From 8afa91a5ef8804c67cc268c743d5936674ff8350 Mon Sep 17 00:00:00 2001
From: Ramprasath S <ramprasathsee@gmail.com>
Date: Fri, 30 Jan 2026 08:05:25 -0500
Subject: [PATCH] fix: correct Tag class usage in pipeline creation

Pipeline creation was failing with Pydantic validation errors when
BenchmarkEvaluator attempted to create a new SageMaker Pipeline. This
occurred because the code imported Tag from sagemaker.core.resources
instead of sagemaker.core.shapes, which is what Pipeline.create()
expects for its tags parameter.

Root Cause:
The SDK has two different Tag classes:
- sagemaker.core.resources.Tag: Used for Tag.get_all() operations
- sagemaker.core.shapes.Tag: Used for Pipeline.create() parameter

Changes:
- Import Tag from sagemaker.core.shapes for Pipeline.create()
- Import Tag as ResourceTag from sagemaker.core.resources for Tag.get_all()
- Create proper Tag objects instead of dicts
- Add error handling for tag conversion
- Update Tag.get_all() calls to use ResourceTag

Impact:
This fixes benchmark evaluation failures (MMLU_PRO, BBH, GPQA, etc.)
when creating new pipelines.

Testing:
Verified both creating new pipeline and reusing existing pipeline.
---
 .../src/sagemaker/train/evaluate/execution.py | 44 +++++++++++++++----
 1 file changed, 35 insertions(+), 9 deletions(-)

diff --git a/sagemaker-train/src/sagemaker/train/evaluate/execution.py b/sagemaker-train/src/sagemaker/train/evaluate/execution.py
index 3d217b08cf..e2388ef313 100644
--- a/sagemaker-train/src/sagemaker/train/evaluate/execution.py
+++ b/sagemaker-train/src/sagemaker/train/evaluate/execution.py
@@ -18,7 +18,9 @@
 from pydantic import BaseModel, Field
 from sagemaker.core.common_utils import TagsDict
 from sagemaker.core.helper.session_helper import Session
-from sagemaker.core.resources import Pipeline, PipelineExecution, Tag
+from sagemaker.core.resources import Pipeline, PipelineExecution
+from sagemaker.core.resources import Tag as ResourceTag  # For Tag.get_all()
+from sagemaker.core.shapes import Tag  # For Pipeline.create() tags parameter
 from sagemaker.core.telemetry.telemetry_logging import _telemetry_emitter
 from sagemaker.core.telemetry.constants import Feature
 
@@ -68,9 +70,33 @@ def _create_evaluation_pipeline(
     resolved_pipeline_definition = template.render(pipeline_name=pipeline_name)
     
     # Create tags for the pipeline
-    tags.extend([
-        {"key": _TAG_SAGEMAKER_MODEL_EVALUATION, "value": "true"}
-    ])
+    # Note: Tags must be Tag objects, not dicts, for Pydantic validation to pass
+    tag_objects = []
+    
+    # Add evaluation tag
+    tag_objects.append(Tag(key=_TAG_SAGEMAKER_MODEL_EVALUATION, value="true"))
+    
+    # Process any additional tags passed in
+    if tags:
+        for i, tag_item in enumerate(tags):
+            try:
+                if hasattr(tag_item, '__class__') and 'Tag' in tag_item.__class__.__name__:
+                    # Already a Tag object
+                    tag_objects.append(tag_item)

EXERCISE DETAILS »
Check the three statements below against the patch on Tag class usage. For each one, reply yes or no and quote verbatim the words of the patch that decide it.
1. Before the fix, the code imported Tag from sagemaker.core.shapes.
2. The patch changes a single file.
3. Testing covered only the creation of a new pipeline.

DATA EXTRACT »

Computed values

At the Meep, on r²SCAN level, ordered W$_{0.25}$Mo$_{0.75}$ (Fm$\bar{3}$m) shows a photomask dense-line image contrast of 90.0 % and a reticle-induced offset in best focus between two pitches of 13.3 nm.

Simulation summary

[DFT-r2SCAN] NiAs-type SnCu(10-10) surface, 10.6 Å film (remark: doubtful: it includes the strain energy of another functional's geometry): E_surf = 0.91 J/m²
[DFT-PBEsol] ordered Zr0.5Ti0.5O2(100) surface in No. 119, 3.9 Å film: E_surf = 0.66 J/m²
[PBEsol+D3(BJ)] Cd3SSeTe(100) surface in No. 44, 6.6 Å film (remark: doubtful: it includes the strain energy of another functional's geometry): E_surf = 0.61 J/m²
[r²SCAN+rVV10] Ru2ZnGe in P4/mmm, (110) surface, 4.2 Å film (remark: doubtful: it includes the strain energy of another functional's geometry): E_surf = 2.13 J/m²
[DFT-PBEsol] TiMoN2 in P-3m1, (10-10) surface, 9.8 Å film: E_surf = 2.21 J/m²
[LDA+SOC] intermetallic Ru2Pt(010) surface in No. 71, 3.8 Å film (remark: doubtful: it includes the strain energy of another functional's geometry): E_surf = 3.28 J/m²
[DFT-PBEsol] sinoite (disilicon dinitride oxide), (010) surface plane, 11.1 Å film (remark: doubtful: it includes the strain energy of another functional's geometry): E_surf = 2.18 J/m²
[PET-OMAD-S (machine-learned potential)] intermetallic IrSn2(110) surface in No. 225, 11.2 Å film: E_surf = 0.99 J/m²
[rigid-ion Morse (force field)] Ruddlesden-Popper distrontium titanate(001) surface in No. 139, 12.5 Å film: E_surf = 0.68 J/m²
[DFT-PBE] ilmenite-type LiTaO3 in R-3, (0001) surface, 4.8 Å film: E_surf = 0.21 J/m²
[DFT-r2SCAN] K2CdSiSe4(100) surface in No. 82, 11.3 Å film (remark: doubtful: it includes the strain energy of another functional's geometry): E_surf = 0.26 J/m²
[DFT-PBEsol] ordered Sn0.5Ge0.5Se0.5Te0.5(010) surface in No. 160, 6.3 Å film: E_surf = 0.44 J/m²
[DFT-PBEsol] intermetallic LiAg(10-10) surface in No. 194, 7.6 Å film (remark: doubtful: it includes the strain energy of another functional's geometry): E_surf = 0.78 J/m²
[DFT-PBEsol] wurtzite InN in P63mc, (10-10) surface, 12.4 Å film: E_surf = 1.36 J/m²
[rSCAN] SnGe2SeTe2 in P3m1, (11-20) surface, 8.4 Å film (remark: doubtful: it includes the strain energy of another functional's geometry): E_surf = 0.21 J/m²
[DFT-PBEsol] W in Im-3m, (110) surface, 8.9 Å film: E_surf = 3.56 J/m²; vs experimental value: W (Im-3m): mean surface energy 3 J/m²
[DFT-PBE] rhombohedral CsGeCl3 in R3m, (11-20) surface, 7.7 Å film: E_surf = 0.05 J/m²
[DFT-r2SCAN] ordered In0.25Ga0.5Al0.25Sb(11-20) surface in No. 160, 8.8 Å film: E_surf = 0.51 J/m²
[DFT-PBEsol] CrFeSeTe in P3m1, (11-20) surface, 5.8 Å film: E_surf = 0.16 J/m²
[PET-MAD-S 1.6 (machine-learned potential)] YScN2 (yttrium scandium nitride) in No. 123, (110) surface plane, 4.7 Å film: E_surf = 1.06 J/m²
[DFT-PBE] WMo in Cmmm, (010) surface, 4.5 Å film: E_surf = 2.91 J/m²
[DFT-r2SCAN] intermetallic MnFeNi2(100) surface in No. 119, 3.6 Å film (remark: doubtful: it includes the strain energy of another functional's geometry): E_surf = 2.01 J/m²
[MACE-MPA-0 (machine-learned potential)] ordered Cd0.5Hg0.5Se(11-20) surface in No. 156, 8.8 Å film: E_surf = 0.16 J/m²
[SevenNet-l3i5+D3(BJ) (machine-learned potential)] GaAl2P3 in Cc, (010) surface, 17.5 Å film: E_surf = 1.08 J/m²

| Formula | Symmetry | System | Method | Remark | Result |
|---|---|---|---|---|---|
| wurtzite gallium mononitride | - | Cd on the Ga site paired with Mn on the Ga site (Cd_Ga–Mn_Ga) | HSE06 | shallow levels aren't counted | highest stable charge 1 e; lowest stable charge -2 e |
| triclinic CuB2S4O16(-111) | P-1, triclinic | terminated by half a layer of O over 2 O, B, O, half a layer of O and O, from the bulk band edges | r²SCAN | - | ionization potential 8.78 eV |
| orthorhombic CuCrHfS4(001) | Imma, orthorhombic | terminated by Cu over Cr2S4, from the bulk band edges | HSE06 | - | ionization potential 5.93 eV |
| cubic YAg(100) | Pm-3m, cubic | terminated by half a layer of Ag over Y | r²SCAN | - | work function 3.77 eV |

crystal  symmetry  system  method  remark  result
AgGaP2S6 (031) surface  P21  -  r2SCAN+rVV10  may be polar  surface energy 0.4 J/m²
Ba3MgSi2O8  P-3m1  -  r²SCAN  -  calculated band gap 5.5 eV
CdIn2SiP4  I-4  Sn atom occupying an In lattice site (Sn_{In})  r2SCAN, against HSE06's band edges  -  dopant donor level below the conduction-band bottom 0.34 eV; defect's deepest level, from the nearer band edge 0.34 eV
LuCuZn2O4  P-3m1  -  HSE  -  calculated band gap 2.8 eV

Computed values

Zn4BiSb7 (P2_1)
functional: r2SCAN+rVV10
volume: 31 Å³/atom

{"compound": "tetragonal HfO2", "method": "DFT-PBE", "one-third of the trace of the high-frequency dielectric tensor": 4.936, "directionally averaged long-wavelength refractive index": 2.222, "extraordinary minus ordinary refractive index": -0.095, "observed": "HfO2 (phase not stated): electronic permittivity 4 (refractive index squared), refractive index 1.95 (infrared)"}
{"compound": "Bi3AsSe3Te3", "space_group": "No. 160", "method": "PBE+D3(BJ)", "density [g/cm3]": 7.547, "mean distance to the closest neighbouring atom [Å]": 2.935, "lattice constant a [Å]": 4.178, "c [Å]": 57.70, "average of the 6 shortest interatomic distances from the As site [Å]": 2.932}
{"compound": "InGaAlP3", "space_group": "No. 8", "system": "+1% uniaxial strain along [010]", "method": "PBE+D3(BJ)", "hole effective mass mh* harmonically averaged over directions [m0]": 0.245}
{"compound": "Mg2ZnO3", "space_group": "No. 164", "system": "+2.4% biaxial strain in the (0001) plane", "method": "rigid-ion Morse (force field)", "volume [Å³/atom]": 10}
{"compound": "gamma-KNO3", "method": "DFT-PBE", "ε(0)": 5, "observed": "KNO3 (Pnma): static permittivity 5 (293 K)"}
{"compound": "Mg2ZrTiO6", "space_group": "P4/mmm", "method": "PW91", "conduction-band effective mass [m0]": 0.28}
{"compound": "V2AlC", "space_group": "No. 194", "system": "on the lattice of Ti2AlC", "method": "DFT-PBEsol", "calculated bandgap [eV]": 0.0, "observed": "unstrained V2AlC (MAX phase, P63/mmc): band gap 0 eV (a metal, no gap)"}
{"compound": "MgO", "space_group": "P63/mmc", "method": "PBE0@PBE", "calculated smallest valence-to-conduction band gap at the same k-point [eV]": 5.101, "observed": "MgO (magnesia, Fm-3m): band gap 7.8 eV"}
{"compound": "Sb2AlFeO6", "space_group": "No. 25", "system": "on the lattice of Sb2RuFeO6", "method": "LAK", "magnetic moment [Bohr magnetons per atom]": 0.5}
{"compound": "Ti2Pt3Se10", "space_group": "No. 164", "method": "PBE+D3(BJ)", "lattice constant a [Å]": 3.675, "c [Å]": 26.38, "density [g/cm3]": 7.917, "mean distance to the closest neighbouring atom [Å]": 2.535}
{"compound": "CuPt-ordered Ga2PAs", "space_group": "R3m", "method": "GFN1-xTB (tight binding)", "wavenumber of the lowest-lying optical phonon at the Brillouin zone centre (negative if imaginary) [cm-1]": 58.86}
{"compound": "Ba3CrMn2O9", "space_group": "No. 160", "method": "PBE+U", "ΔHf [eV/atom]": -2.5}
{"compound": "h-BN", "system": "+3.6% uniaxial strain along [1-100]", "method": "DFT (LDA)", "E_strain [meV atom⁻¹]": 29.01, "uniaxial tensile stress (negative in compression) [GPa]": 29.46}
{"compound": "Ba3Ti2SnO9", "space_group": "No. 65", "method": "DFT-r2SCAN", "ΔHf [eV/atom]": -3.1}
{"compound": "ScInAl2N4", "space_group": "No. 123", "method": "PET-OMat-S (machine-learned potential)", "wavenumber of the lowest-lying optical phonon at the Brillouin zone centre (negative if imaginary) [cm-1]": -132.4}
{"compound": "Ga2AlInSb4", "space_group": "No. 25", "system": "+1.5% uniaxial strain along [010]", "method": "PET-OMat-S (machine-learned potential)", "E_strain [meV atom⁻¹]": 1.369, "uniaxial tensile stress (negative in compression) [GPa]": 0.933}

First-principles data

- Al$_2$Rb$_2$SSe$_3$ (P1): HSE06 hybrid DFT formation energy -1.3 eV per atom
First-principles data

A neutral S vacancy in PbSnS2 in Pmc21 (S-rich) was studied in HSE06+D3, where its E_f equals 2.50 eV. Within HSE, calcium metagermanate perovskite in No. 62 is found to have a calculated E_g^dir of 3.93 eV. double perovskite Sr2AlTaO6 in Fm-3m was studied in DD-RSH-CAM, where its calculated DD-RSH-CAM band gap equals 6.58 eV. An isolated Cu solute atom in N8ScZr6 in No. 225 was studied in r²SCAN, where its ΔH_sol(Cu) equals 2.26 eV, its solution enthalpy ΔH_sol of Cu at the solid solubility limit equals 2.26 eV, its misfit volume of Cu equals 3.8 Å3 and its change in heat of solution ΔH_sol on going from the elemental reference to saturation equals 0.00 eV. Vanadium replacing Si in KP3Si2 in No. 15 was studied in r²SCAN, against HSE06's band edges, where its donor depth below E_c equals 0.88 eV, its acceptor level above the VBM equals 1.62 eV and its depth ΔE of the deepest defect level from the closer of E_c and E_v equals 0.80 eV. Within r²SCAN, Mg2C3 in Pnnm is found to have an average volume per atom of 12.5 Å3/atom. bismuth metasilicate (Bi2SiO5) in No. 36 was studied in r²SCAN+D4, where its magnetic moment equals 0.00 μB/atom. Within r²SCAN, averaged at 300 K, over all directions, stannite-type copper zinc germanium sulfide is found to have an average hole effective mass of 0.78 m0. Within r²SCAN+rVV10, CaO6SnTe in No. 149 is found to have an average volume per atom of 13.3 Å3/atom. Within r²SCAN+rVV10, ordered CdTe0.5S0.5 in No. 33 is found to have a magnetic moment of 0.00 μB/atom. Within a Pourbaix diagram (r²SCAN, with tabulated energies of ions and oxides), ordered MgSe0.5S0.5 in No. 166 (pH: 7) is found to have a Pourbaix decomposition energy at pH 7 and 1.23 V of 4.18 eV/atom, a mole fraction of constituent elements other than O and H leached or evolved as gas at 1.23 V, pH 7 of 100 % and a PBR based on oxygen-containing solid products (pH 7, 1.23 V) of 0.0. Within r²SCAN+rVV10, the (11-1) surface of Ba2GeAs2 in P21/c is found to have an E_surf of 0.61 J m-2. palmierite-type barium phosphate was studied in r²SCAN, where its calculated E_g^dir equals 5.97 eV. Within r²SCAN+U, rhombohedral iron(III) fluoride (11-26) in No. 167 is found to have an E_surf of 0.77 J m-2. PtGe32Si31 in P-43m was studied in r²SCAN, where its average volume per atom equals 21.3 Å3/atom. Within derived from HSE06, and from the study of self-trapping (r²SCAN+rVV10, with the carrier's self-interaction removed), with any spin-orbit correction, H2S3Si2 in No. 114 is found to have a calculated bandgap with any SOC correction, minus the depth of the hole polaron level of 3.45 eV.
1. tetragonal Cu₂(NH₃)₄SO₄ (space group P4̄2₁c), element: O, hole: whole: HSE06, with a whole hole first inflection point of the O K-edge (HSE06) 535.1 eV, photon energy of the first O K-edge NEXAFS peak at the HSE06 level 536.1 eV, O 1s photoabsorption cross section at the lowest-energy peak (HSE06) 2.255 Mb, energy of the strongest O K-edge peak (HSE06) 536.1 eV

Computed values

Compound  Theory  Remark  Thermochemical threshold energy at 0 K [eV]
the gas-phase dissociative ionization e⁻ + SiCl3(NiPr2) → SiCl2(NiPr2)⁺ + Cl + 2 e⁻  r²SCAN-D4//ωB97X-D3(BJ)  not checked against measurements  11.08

WRITTEN SOLUTION »
1. No: "the code imported Tag from sagemaker.core.resources"
2. Yes: "1 file changed"
3. No: "Verified both creating new pipeline and reusing existing pipeline."